AMD lifted the lid and officially launched its new suite of AMD FSR 'Redstone' technologies today, and with that, it has decided to simplify the naming. FSR originally stood for FidelityFX Super Resolution, an upscaling technology created in response to NVIDIA's AI-powered DLSS Super Resolution. With FSR 'Redstone' introducing new AI-powered technologies and features, AMD FSR now refers to all FSR technologies - past, present, and future.

And when it comes to Super Resolution, FSR 3 and FSR 4 now fall under the same branding - FSR Upscaling. Simple. Well, not exactly, as the new AI-powered FSR 'Redstone' technologies are exclusive to the latest RDNA 4 generation of GPUs - the Radeon RX 9060 XT, RX 9070, and flagship RX 9070 XT. This means there are two versions of FSR Upscaling: the newer RDNA 4-exclusive FSR Upscaling (ML) and the older FSR Upscaling (Analytical).
It's a change that, on paper, makes sense because AMD's Adrenalin drivers and software, or a game with native FSR support, will automatically choose the version depending on the Radeon GPU you have. In a way, it's reminiscent of how NVIDIA has handled its new upgraded Transformer model for DLSS Super Resolution, except the Transformer and older CNN model work across all GeForce RTX graphics cards.
And this is the potential problem with simplifying the naming to FSR Upscaling, as there's a vast gulf separating the two when it comes to image quality. RDNA 1, RDNA 2, and RDNA 3 owners are limited to using FSR Upscaling (Analytical), the non-AI version that is essentially FSR 3.1.

The issue here is that this older version struggles at lower resolutions, which AMD is aware of, as it demonstrated this during its FSR 'Redstone' pre-brief. As you can see in the image above, FSR Upscaling (Analytical) looks considerably worse than FSR Upscaling (ML) at 1080p in Mafia: The Old Country. Compared to the native 1080p image, the loss in image fidelity means you'd probably look for an alternative solution to improving performance. With FSR Upscaling (ML), the image fidelity is impressive. Although not on par with native, as it's upscaling from 540p, you've got a viable trade-off to boost performance and latency.

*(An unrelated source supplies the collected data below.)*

Sc2Ti25B2Se17 (I41/amd); ML-DFT-r2SCAN; modulus of elasticity in shear: 65 GPa
Hf<sub>3</sub>Sb (P6<sub>3</sub>22); ML-r2SCAN+rVV10; modulus of elasticity in shear: 55 GPa
Lu<sub>2</sub>Se<sub>2</sub>S (R3m); ML-r2SCAN+rVV10; modulus of elasticity in shear: 22.8 GPa
CaPd<sub>2</sub>Zn<sub>3</sub> (Cmcm); ML-DFT-r2SCAN; modulus of elasticity in shear: 27.3 GPa
Ga2SnSb (I-42d); ML-r2SCAN+rVV10; modulus of elasticity in shear: 14.0 GPa
SrLaTeSe (R3m); ML-r2SCAN+rVV10; modulus of elasticity in shear: 29.9 GPa
CsAg<sub>2</sub>FeO<sub>3</sub> (Pnma); ML-DFT-r2SCAN; modulus of elasticity in shear: 15.0 GPa
YZn<sub>8</sub>Cr<sub>2</sub>B<sub>6</sub>Ir (Cmcm); ML-DFT-r2SCAN; modulus of elasticity in shear: 94 GPa
Cd<sub>3</sub>BeS<sub>4</sub> (P-43m); ML-r2SCAN+rVV10; modulus of elasticity in shear: 23.2 GPa
Ga<sub>6</sub>SnTe<sub>10</sub> (C2); ML-DFT-r2SCAN; modulus of elasticity in shear: 14.8 GPa
Al5Cr3SeO12F7 (C2); ML-r2SCAN+rVV10; modulus of elasticity in shear: 70 GPa
Hg<sub>2</sub>NiMoN (P4/mmm); ML-DFT-r2SCAN; modulus of elasticity in shear: 56 GPa
CeBiGa (P6<sub>3</sub>/mmc); ML-DFT-r2SCAN; modulus of elasticity in shear: 35.3 GPa
LuNi<sub>8</sub>Pt<sub>6</sub> (R-3m); ML-DFT-r2SCAN; modulus of elasticity in shear: 85 GPa
Sc<sub>2</sub>Ir<sub>3</sub>Si (R-3m); ML-DFT-r2SCAN; modulus of elasticity in shear: 93 GPa
Cu(AsO<sub>3</sub>)<sub>2</sub> (I4<sub>1</sub>/a); ML-r2SCAN+U; modulus of elasticity in shear: 62 GPa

It's now the same situation with FSR Frame Generation: the new and improved FSR Frame Generation (ML) is exclusive to RDNA 4, while the older FSR Frame Generation (Analytical) is for older GPUs like the Radeon RX 7900 XTX and Radeon RX 6800 XT. Unfortunately, it does look like FSR 'Redstone' technologies won't be making their way to previous generations of Radeon GPUs, even though leaked source code for FSR 4 included a legacy 'INT 8' version of FSR Upscaling (ML) that worked on RDNA 3 and RDNA 2 GPUs.